Differential Equation - Why do beams break?

Question

I've never studied physics before and I'm a Maths major. But I do have a physics-related differential equation question which I need help on.

Given the beam deflection equation: $$F(x) = EI \frac{d^4u}{dx^4}$$ where $E$ is the Young's Modulus, $I$ is the moment of inertia.

I found that $u(x)$ implies the displacement, $u'(x)$ implies change in displacement, $u''(x)$ implies the bending moment and $u'''(x)$ is the sheer force of the beam.

And relating this formula to a 'breaking a spaghetti' situation- where a spaghetti eventually breaks when we bend it at both ends. Why does that happen? Does the spaghetti break into two because of the maximum bending moment of the spaghetti is exceeded? or the sheer force is exceeded? Or is there any other reasons?

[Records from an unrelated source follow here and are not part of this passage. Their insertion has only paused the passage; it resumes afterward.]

- Ba₂HfZrO₆ (space group Fm3̄m): PBEsol direction-averaged optical dielectric constant 4.830, direction-averaged n(0) 2.198, ne − no 0.000
- La₆MoO₁₂ (space group R3̄): PBEsol direction-averaged optical dielectric constant 5.049, direction-averaged n(0) 2.247
- La₂C₂N₄ClF (space group Pm): PBEsol direction-averaged optical dielectric constant 4.538, direction-averaged n(0) 2.130
- Al₅PSbAs₃ (space group Cm): PBEsol (remark: doubtful) direction-averaged optical dielectric constant 9.982, direction-averaged n(0) 3.159
- CsRb₃Pd₂Se₄ (space group Cm): PBEsol direction-averaged optical dielectric constant 6.520, direction-averaged n(0) 2.554
- Na₄Ag₂SbBi (space group Amm2): PBEsol (remark: doubtful) direction-averaged optical dielectric constant 15.48, direction-averaged n(0) 3.934
- Li2Ta5NbO16 (space group Pc): r2SCAN direction-averaged optical dielectric constant 4.768, direction-averaged n(0) 2.183
- Zn₃As₂O₈ (space group P1̄): r2SCAN+D3(BJ) direction-averaged optical dielectric constant 3.433, direction-averaged n(0) 1.853
- Fr₂NiCl₆ (space group Fm3̄m): PBEsol (remark: doubtful) direction-averaged optical dielectric constant 3.655, direction-averaged n(0) 1.912
- LaLu₇Si₈O₂₈ (space group P1): r2SCAN direction-averaged optical dielectric constant 3.305, direction-averaged n(0) 1.818
- Cd₄Zn₄S₃Se₅ (space group P3m1): r2SCAN (remark: doubtful) direction-averaged optical dielectric constant 6.039, direction-averaged n(0) 2.458
- MgGa2Se2Te2 (space group P1): PBEsol direction-averaged optical dielectric constant 8.158, direction-averaged n(0) 2.856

Calculated properties

| Compound | Symmetry | Theory | Remark | Energy relative to the I4/m order [meV/atom] |
|---|---|---|---|---|
| Sr₂TiPtO₆ | P4/mcc | optB88-vdW | doubtful: it includes the strain energy of another functional's geometry | 34.05 |
| ScPb₂TaO₆ | P4/mcc | AM05 | doubtful: it includes the strain energy of another functional's geometry | 23.51 |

NiAgIn2 (010) (space group Imm2), 8.6 Å film | HISS (remark: doubtful: the cells may differ in a second way, such as a distortion that only some of them made, so their differences needn't come from the stated change) | vacuum work function 3.91 eV
SrAg2Al2 (space group Cmme), point defect Sn_Al (4-fold site), 1 in 12 | hybrid DFT (HSE06) | substitutional energy -0.30 eV
Nb5Ga3 (101) (space group I4/mcm), 11.3 Å film | BEEF-vdW (remark: doubtful: it includes the strain energy of another functional's geometry) | surface energy γ 2.17 J m⁻²
Mg3Cd2Zn3S8 (space group Pm), point defect Sb_Mg (site 3 of 3), 1 in 6 | r²SCAN0 (remark: doubtful) | theoretical largest gap near EF 1.381 eV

I apologize if any of the terms here are inaccurate. Thank you!

Answer 1

Given the beam deflection equation: $$F(x) = EI \frac{d^4u}{dx^4}$$ where $E$ is the Young's Modulus, $I$ is the moment of inertia.

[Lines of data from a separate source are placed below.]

| formula | symmetry | case | theory | remark | result |
|---|---|---|---|---|---|
| cubic CsPbCl3 | Pm-3m | - | r2SCAN meta-GGA | - | mean electron effective mass 0.28 electron masses |
| Sr2SnPbO6 | P4/mmm, no. 123 | - | DFT (PBE) | doubtful | density of states within about 0.2 eV of the Fermi level 0.046 states/eV per atom |
| SnBi2Sb2Te7 | P3m1 | +1.6% biaxial strain in the (0001) plane | rev-vdW-DF2 | - | energy relative to the unstrained cell 3.261 meV/atom; mean in-plane stress, positive in tension 0.965 GPa |
| Sc2InN3 | Immm, no. 71 | at a pressure of 6 GPa | PET-MAD-S 1.6 (machine-learned potential) | - | volume 11 Å³ per atom |
| C15 LaNi2 | Fd-3m | +0.5% biaxial strain in the (111) plane | DFT (PBE) | without LO-TO splitting | highest zone-center phonon frequency 207 cm⁻¹ |
| CoPdSbAs | Pmm2, no. 25 | +2.4% isotropic strain within the (001) plane | WC | doubtful: the k-mesh, or the interpolation on it, may be too coarse | density of states within about 0.2 eV of the Fermi level 0.630 states/eV per atom |
| TaNb3W4Mo4 | Cm | - | SevenNet-0 (machine-learned potential) | - | bulk modulus 236 GPa |
| Co5Ni3Si2Ge2 | Pmm2, no. 25 | - | r2SCAN meta-GGA | doubtful | density of states within about 0.4 eV of the Fermi level 0.670 states/eV per atom; spin polarisation near the Fermi level -7.55 %; largest spin moment on one atom 1.309 μB |
| TiVO4 | - | sheet, -0.75% uniaxial strain in its plane, at right angles to a shortest lattice vector | WC | - | work function 6.3 eV |
| K3CoTi7O17 | Cm, no. 8 | - | PBE+U | - | volume 13 Å³ per atom |
| 1T-SnSe2 | - | (0001) plane strained biaxially by +2.4%, remaining dimensions unchanged | PBE+D3(BJ) | - | mean distance to the nearest neighbour 2.756 Å; shortest distance from Sn to its first shell of neighbours 2.756 Å; longest distance from Sn to its first shell of neighbours 2.756 Å |
| SiGe | Pmma, no. 51 | - | DFT (PBEsol) | - | lattice constant a 3.917 Å; lattice constant b 3.923 Å; lattice constant c 5.541 Å; density 3.928 g/cm³; mean distance to the nearest neighbour 2.383 Å |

At the SevenNet-l3i5 (machine-learned potential) level, Cd2Pb3VZn (C2/m, monoclinic) (remark: not the ground state) shows a bulk modulus K of 37 GPa.
According to PET-OMat-S (machine-learned potential), CoIn8Y2 (P4/mmm, tetragonal) has an elastic stiffness constant C44 of 27.73 GPa, a polycrystalline Poisson's ratio ν (Hill average) of 0.291, a polycrystalline longitudinal sound velocity of 3.594 km/s, a polycrystalline transverse sound velocity of 1.950 km/s and an elastic Debye temperature θD of 225.9 K.
At the SevenNet-0 (machine-learned potential) level, LaO4SrV (Fmm2, orthorhombic) shows an energy difference ΔE with respect to the Cmmm phase of -7.25 meV/atom.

That equation is only approximately valid, and then only in the case where several simplifying assumptions apply. Those simplifying assumptions include

• The load $F(x)$ is a continuous function of position.
• The resulting deflections are small compared to beam length.
• The response is linear.
• The response is elastic.

The above is not a complete list.There are several other simplifying assumptions that go into making the equation you wrote be approximately valid.

Each of those four simplifying assumptions does not pertain in the case of applying sufficient large bending moments at the ends of a piece of spaghetti. Breaking is an obvious example of a nonlinear inelastic response. The equation simply does not apply.